Federal charges were dropped Thursday against a Massachusetts Institute of Technology professor accused of lying about the fact that he was doing work for the Chinese government while receiving U.S. grants for nanotechnology research.

BOSTON (CN) — Federal charges were dropped Thursday against a Massachusetts Institute of Technology professor accused of lying about the fact that he was doing work for the Chinese government while receiving U.S. grants for nanotechnology research.

“Our office has concluded that we can no longer meet our burden of proof at trial,” U.S. Attorney Rachael Rollins said in a statement.

Professor Gang Chen was arrested in January 2021 on charges that he omitted on his grant applications that he was acting as an "overseas expert" at the request of the Chinese consulate in New York.

"It is not illegal to collaborate with foreign researchers. It is illegal to lie about it," Massachusetts U.S. Attorney Andrew Lelling told reporters at the time.

The arrest was part of the Justice Department’s “China Initiative,” an effort to crack down on Chinese computer spying and trade secret theft that has so far ensnared dozens of academics.

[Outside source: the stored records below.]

{"formula": "WV2C2", "sg": "R-3m", "xc": "DFT-PBEsol", "bulk elastic modulus [GPa]": 268}
{"formula": "LaGaF6", "sg": "Fm-3m", "xc": "SevenNet-l3i5 (machine-learned potential)", "bulk elastic modulus [GPa]": 84}
{"formula": "Sr2ZnSbBi", "sg": "Pmmn", "xc": "PET-OMAD-S+D3(BJ) (machine-learned potential)", "bulk elastic modulus [GPa]": 39}
{"formula": "Pb2Se3S", "sg": "R-3m", "xc": "PET-OMat-S (machine-learned potential)", "bulk elastic modulus [GPa]": 25}
{"formula": "Ti4Al3", "sg": "P6/mmm", "xc": "PET-MAD-S 1.6 (machine-learned potential)", "bulk elastic modulus [GPa]": 108}
{"formula": "CsRb2LiF4", "sg": "Imm2", "xc": "DFT-HSE06", "bulk elastic modulus [GPa]": 26}
{"formula": "Rb2SeI6", "sg": "Fm-3m", "xc": "DFT-PBEsol", "bulk elastic modulus [GPa]": 14}
{"formula": "In2Ga2Al3N7", "sg": "R3m", "xc": "PET-OMat-S (machine-learned potential)", "bulk elastic modulus [GPa]": 157}
{"formula": "Fe3Ni3Sb2As", "sg": "P-6", "xc": "DFT-PBEsol", "remark": "not the ground state", "bulk elastic modulus [GPa]": 116}
{"formula": "L12 VIr3", "xc": "DFT-r2SCAN", "bulk elastic modulus [GPa]": 350}
{"formula": "Ta2Ag", "sg": "P4/nmm", "xc": "DFT-PBEsol", "bulk elastic modulus [GPa]": 187}
{"formula": "KRb3SeTe", "sg": "R3m", "xc": "MACE-MPA-0 (machine-learned potential)", "bulk elastic modulus [GPa]": 15}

But the Justice Department has since been conducting an internal review of its prosecutions of university professors, which have had mixed results. In addition to the Chen case, last September a federal judge threw out charges that a University of Tennessee professor lied about his Chinese ties while applying for grants from NASA.

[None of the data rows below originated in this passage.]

CaZn2Al2Ge2 [P-3m1] / r2SCAN / volume 20 Å³/atom
Th3As4 [Pnma] / HSE06 / volume 27 Å³/atom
* m-ZrO2, N_O, charge 0, spin 1/2, on the O site with 3 Zr at a mean 2.09 Å, about C1 symmetry, nucleus: Zr with 6 O at 2.04 to 2.27 Å and 1 N at 2.20 Å, 2.2 Å from the atom with the most spin: hybrid DFT (HSE06) (remark: this charge is never the stable one; the isotropic part is numerically unsure by about 3 MHz; the isotropic part lacks core polarization) isotropic ⁹¹Zr hyperfine coupling a 9.71 MHz
* HfZrO4 in Pc, interstitial O, polar orthorhombic phase, Hf and Zr in alternate (001) planes, charge -1, spin 1/2, about C1 symmetry, nucleus: Zr with 8 O at 2.07 to 2.51 Å, 2.11 Å from the atom with the most spin: r2SCAN on HSE06 geometries (remark: this charge is never the stable one; the isotropic part is numerically unsure by about 3 MHz; the isotropic part lacks core polarization; in a test radical the isotropic part was over 25% off the all-electron value) isotropic ⁹¹Zr hyperfine coupling a 13.8 MHz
First-principles data

| crystal | symmetry | method | absorption of a small sphere in water (400 to 700 nm) [μm²/μm³] | absorption of a small sphere in water (700 to 1350 nm) [μm²/μm³] |
|---|---|---|---|---|
| Y2ScPt4Ga3 | P-4m2 | r2SCAN | 21 | 6.7 |
| TaW2MoB4 | Pmm2 | r2SCAN | 16 | 4.0 |
| Y4GeBi2Se | P2/m | r²SCAN+rVV10 | 13 | 6.2 |
| Ru2TaSn | I4/mmm | r2SCAN | 4.1 | 3.4 |
| Ag4Au3In | Immm | r2SCAN | 29 | 1.2 |
| Ti4MoPd | P4/mmm | r2SCAN | 14 | 3.9 |
| ZrTi2O | Cmmm | r2SCAN | 14 | 4.2 |
| MgAuZn | P63/mmc | r2SCAN | 17 | 1.7 |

Chen and his research group allegedly received $29 million in foreign dollars at the same time that they received $19 million in U.S. grants. But the case was dropped after the Justice Department interviewed more government officials and additional information came to light.

“Today’s dismissal of the criminal charges against Gang Chen is a result of our continued investigation into this matter,” Rollins said. “Through that effort, we recently obtained additional information pertaining to the materiality of Professor Chen’s alleged omissions in the context of the grant review process at issue in this case.”

A statement released by Chen stated, “While I am relieved that my ordeal is over, I am mindful that this terribly misguided China Initiative continues to bring unwarranted fear to the academic community and other scientists still face charges.”

Chen, who got his Ph.D. at the University of California at Berkeley, "loves the United States,” his attorney, Rob Fisher, said in an email. "Since Gang moved to this country over 30 years ago, his life has been the epitome of the American dream.”

The China Initiative was begun under the Trump administration but has been continued under President Joe Biden, despite opposition from a large number of civil rights groups who claim that the initiative is unfairly targeting Asians. The program amounts to “racial, ethnic, and national origin profiling,” they claimed in a letter.

Not all the Justice Department’s targets are Asian, however. Harvard Professor Charles Lieber was charged a year ago with lying about his ties to China's Thousand Talents Plan, designed to lure people with knowledge of foreign technology and intellectual property to China.

On Jan. 10, the Massachusetts Supreme Court ruled that Harvard did not have to advance funds to Lieber for his defense.